In this project, NSF Course Curriculum & Laboratory Improvement grant DUE-0341447, we refined and class tested open-source tutorials (worksheets intended to guide collaborative active learning) that instructors can customize to the needs of their students and curricula.  To help instructors make productive modifications and implement the tutorials effectively, we hyperlink the worksheets themselves to instructors’ guides and annotated video clips of students using the worksheets.


Materials are available at https://www.physport.org/curricula/MD_OST


Overview


     Excellent research-based physics tutorials and interactive lecture demonstrations already exist; the main bottleneck to reform is implementation. So why are we developing and class testing new materials as part of our current project?  Four reasons:


1.    Our worksheets are open-source, electronic documents; instructors can adapt them to their specific needs. 

2.      Those worksheets are hyperlinked to instructors' guides that include the rationale behind the various questions, teaching tips, common student responses, and so on. 

3.    The instructors' guides link to annotated video clips of students using the materials, clips that faculty and teaching assistants can use to get a feel for the activities and to practice "hearing" and interpreting students' reasoning and conceptions in a way that can improve their teaching.

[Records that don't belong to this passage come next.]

wurtzite InP | PET-OMAD-S (machine-learned potential) | shear modulus (Hill average) 29.91 GPa | Young's modulus (Hill average) 77.56 GPa | elastic constant C11 106.1 GPa | elastic constant C12 48.19 GPa | elastic constant C13 36.11 GPa | elastic constant C33 119.3 GPa [experimental value: InP (F-43m): shear modulus = 33 GPa, Young's modulus = 89 GPa]
SnTi2WS8 (C2/m) | DFT-PBEsol | volume 20 Å³ per atom
Mo2N (R-3m), (0001) biaxial strain, ε = -1.5% | DFT-PBE | density of states within about 0.2 eV of the Fermi level 0.564 states/eV per atom | mean Fermi velocity 4.030 10⁵ m/s | energy relative to the unstrained cell 9.180 meV/atom | mean in-plane stress, positive in tension -8.185 GPa
RbCs5I6 (P-3m1) | HSE06@PBE | computed smallest direct gap 4.903 eV
A15 AlMo3 (Pm-3n) | DFT-PBE | density of states within about 0.2 eV of the Fermi level 0.445 states/eV per atom
cubic TiBaO3, (111) biaxial strain, ε = -1% | DFT-PBE (remark: doubtful) | hole mass (harmonic mean over directions) 1.145 m_e
Pb2SeTe (R-3m), (0001) biaxial strain, ε = +1% | DFT-PBEsol | strain normal to the (0001) plane -1.121 %
ScGaO3 (R3c), at 5 GPa | DFT-PBE | lattice constant a 5.179 Å | lattice constant c 13.75 Å | density 5.077 g/cm³ | mean distance to the nearest neighbour 1.961 Å | shortest distance from Sc to its first shell of neighbours 2.056 Å | longest distance from Sc to its first shell of neighbours 2.172 Å
Al2InPAs2 (I-4m2), at 1 GPa | HSE06@PBE | computed smallest direct gap 2.049 eV
ZrHfSi2O8 (I-4m2), (001) biaxial strain, ε = +3% | MACE-MPA-0 (machine-learned potential) (remark: without LO-TO splitting) | highest zone-center phonon frequency 934 cm⁻¹ [experimental value: unstrained ZrHfSi2O8 (alloy, I41/amd): highest zone-centre phonon = 1014 cm⁻¹ (Raman spectroscopy)]
HfSiC2 (P-4m2) | DFT-PBE | shear modulus (Hill average) 43.49 GPa | Young's modulus (Hill average) 120.0 GPa | elastic constant C11 310.4 GPa | elastic constant C12 58.85 GPa | elastic constant C13 122.8 GPa | elastic constant C33 274.4 GPa
MoWSe6 (P4/mmm) | DFT-HSE06 | computed band gap 0.0 eV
Calculated properties

GGA-PBEsol gives the (100) surface of ZrBi (space group P4/nmm) (11.9 Å film) a calculated band gap of 0.00 eV.
HSE gives a (10-10) slab of Au3 Cu1 In2 Sn6 (space group P-3m1) (slab thickness = 3.8 Å) a calculated band gap of 0.00 eV.
HSE predicts that a (3 1 1) slab of radium fluoride (space group Fm-3m) (slab thickness = 9.5 Å) has a calculated band gap of 6.17 eV.
HSE gives MgIr2Zn6 (space group R-3m) a calculated band gap of 0.00 eV.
DFT results

DFT-r2SCAN run on amorphous InGaZnO4 of low density (5.53 g/cm³), In atom (bonded to 5 O; to 6 O without the defect; 2.57 Å from the defect) at an O vacancy holding two H (charge +2; as one H on metal and a hydroxyl; the missing O was bonded to 4 In; nearest metals In at 2.3 Å, In at 2.3 Å, In at 2.3 Å, In at 2.6 Å and Ga at 3.6 Å) (remark: not checked against measurements; a learned potential made the glass; without the cell's charged background, about 0.2 eV higher per unit of positive charge; with the core hole its sign may differ) finished: initial-state In 1s binding-energy shift (relative to its element's mean in the defect-free film) = 0.59 eV, initial-state In 1s binding-energy shift (relative to the same atom without the defect) = 0.20 eV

First-principles data

1. orthorhombic Hf<sub>2</sub>ZrGa<sub>3</sub> (No. 65): MACE-MPA-0 (machine-learned potential) cell volume per atom 19 Å³/atom
2. cubic ZnO<sub>2</sub> (No. 205): PBEsol+D3(BJ) cell volume per atom 9 Å³/atom
3. rhombohedral Cd<sub>4</sub>ZnSTe<sub>4</sub> (No. 160), -1.5% equibiaxial strain in (11-20): HSE06 hybrid DFT cell volume per atom 31 Å³/atom
4. Au2AgCoIn2 (C2): MACE-MPA-0 (machine-learned potential) (remark: not the ground state) cell volume per atom 19 Å³/atom
5. LiAg2Ge (Fm-3m): r2SCAN+rVV10 cell volume per atom 16 Å³/atom [experiment: volume 15.82 Å³/atom (diffraction)]
6. monoclinic InBiO<sub>4</sub> (No. 13): PET-OMAD-S (machine-learned potential) cell volume per atom 13 Å³/atom
7. AgICl6 (Fm-3m): SCAN cell volume per atom 34 Å³/atom
8. Cu2ZrSTe2 (C2/m): PET-OMat-S (machine-learned potential) cell volume per atom 24 Å³/atom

Crystal & Case & Theory & Remark & Ir 4f7/2 XPS peak position on a Fermi-referenced binding-energy scale calibrated with one measured line [eV] & Ir 4f7/2 core-level shift with respect to the substrate line [eV] \\
\hline
pristine Ir(111) & surface Ir atom (bonded to 9 Ir, and to Cl of the adsorbate; level with the adsorbate-free surface's top heavy atom; one of 6 alike) beside reacted Cl2 (split into 2 × Cl (on Ir)), 0.98 nm⁻² coverage & PBEsol ΔSCF on r²SCAN+rVV10 geometries & other products may be lower & 60.48 & -0.33 \\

Simulation summary

r2SCAN+rVV10 run on fcc Au (100) with a cubic ZrRu (100) overlayer finished: work per unit area to separate the interface into two free surfaces = 3.85 J/m^2, shortest film–substrate distance = 2.76 angstrom, contact potential across the interface = -0.964 eV
r2SCAN with HSE06 band edges run on Sr3Ti on amorphous ZrO2 (remark: a learned potential made the glass; doubtful) finished: φBp = 4.36 eV
r2SCAN+rVV10 with HSE06 band edges run on rhombohedral RbTbSe2 (11-20)/cubic BaSnO3 (100) heterojunction (remark: 4f levels left out) finished: valence band offset ΔEv (positive if lower in the substrate) = 1.93 eV, conduction band offset ΔEc (positive if lower in the substrate) = 1.88 eV
r2SCAN+rVV10 run on C2/m Ga2O3(100) on I-42d AgAlTe2(103) finished: work per unit area to separate the interface into two free surfaces = 0.607 J/m^2, shortest film–substrate distance = 1.78 angstrom, interface dipole = -0.862 eV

PET-MAD-S 1.6 (machine-learned potential) run on LaRhSi₃ in I4mm, tetragonal, +2.4% shear strain between [100] and [001] finished: strain energy = 2.228 meV atom⁻¹, shear component of the stress tensor = 1.627 GPa
PBEsol run on AsOZr₂ in R3̄m, rhombohedral, at 7.5 GPa finished: volume per atom = 15.0 Å³ per atom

{"compound": "CuAsSe2", "space_group": "Pna2_1", "method": "HSE06 hybrid DFT", "computed bandgap [eV]": 0.61}
{"compound": "Bi3AlO6", "space_group": "Cmc2_1", "method": "GW (G0W0@r2SCAN)", "computed bandgap [eV]": 4.00}
{"compound": "MgP2", "space_group": "Cmce", "method": "HSE06 hybrid DFT", "computed bandgap [eV]": 1.30}
{"compound": "C6H6S6", "space_group": "P2_1/c", "method": "HSE06 hybrid DFT", "computed bandgap [eV]": 3.34}
{"compound": "CsBeVSe3", "space_group": "Cmcm", "method": "r2SCAN+rVV10", "computed bandgap [eV]": 0.36}
{"compound": "SrMn2PN2", "space_group": "P2_1", "method": "HSE06 hybrid DFT", "computed bandgap [eV]": 0.42}
{"compound": "RbBiF6", "space_group": "R-3", "method": "HSE06 hybrid DFT", "computed bandgap [eV]": 5.32}
{"compound": "BaAg2Te2", "space_group": "P-1", "method": "HSE06 hybrid DFT", "computed bandgap [eV]": 1.66}
{"compound": "raspite-type PWO", "method": "r2SCAN meta-GGA", "computed bandgap [eV]": 3.13, "measured": "optical gap = 3.75 eV (6 K, exciton band from reflectance with Kramers-Kronig analysis)"}
{"compound": "Ba3NI3", "space_group": "C2/m", "method": "HSE06 hybrid DFT", "computed bandgap [eV]": 2.74}
{"compound": "NaCuUS4", "space_group": "P2_1/m", "method": "HSE06 hybrid DFT", "computed bandgap [eV]": 0.00}
{"compound": "LaBiZnFeO6", "space_group": "Pc", "method": "r2SCAN+U", "computed bandgap [eV]": 0.43}
{"compound": "BaNi4O8", "space_group": "R-3m", "method": "HSE06 hybrid DFT", "computed bandgap [eV]": 1.59}
{"compound": "K3NaAg2H6", "space_group": "P-3m1", "method": "r2SCAN meta-GGA", "computed bandgap [eV]": 2.10}
{"compound": "BaAgCuS2", "space_group": "Cmme", "method": "HSE06 hybrid DFT", "computed bandgap [eV]": 2.09}
{"compound": "C15H12O2", "space_group": "P2_1", "method": "HSE06 hybrid DFT", "computed bandgap [eV]": 4.89}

4.    Our worksheets focus not just on conceptual development but also on helping students become more reflective about their learning and more sophisticated in their “epistemologies” — their views about the what it means to learn and understand physics.


Rationale


Over the past 15 years, research-based physics curricula that engage students in “active learning” have proven successful at fostering conceptual change.  This project addresses two lingering problems associated with reform-oriented materials:


º   Implementation often goes poorly, or does not occur, in part because professors and teaching assistants have trouble adjusting their instructional styles to an active-learning format and integrating the new materials into their curricula.

º   Although the best implementations lead to large conceptual gains, evidence shows students continue to hold unfavorable views about the nature of physics knowledge and learning:  they see physics as disconnected facts and formulas, and learning as memorizing information provided by authority.  


We address both problems by building on work from two previous projects.  In one project, we developed worksheets — tutorials for discussion section and interactive demonstrations for lecture — that not only reproduced the conceptual gains of other research-based materials, but also improved students’ views about physics knowledge and learning.  In a second project, we used video clips of students engaged in active learning as a teacher-development tool; teachers become better at listening and responding to their students’ thinking, a key element of making active learning work.


Many curriculum developers strive for “high-fidelity” implementation of their materials.  This project takes another tack for two reasons.  First, research shows that teachers modify curricula no matter how hard developers try to prevent it.  Second, modifications can be productive if they adhere to the spirit of the original lesson but make adjustments based on a nuanced interpretation of students’ needs and progress.  Our instructors’ guides and annotated video clips clarify the spirit of the tutorials, and how they can well and not-so-well, to help instructors make productive modifications and implement the lessons effectively.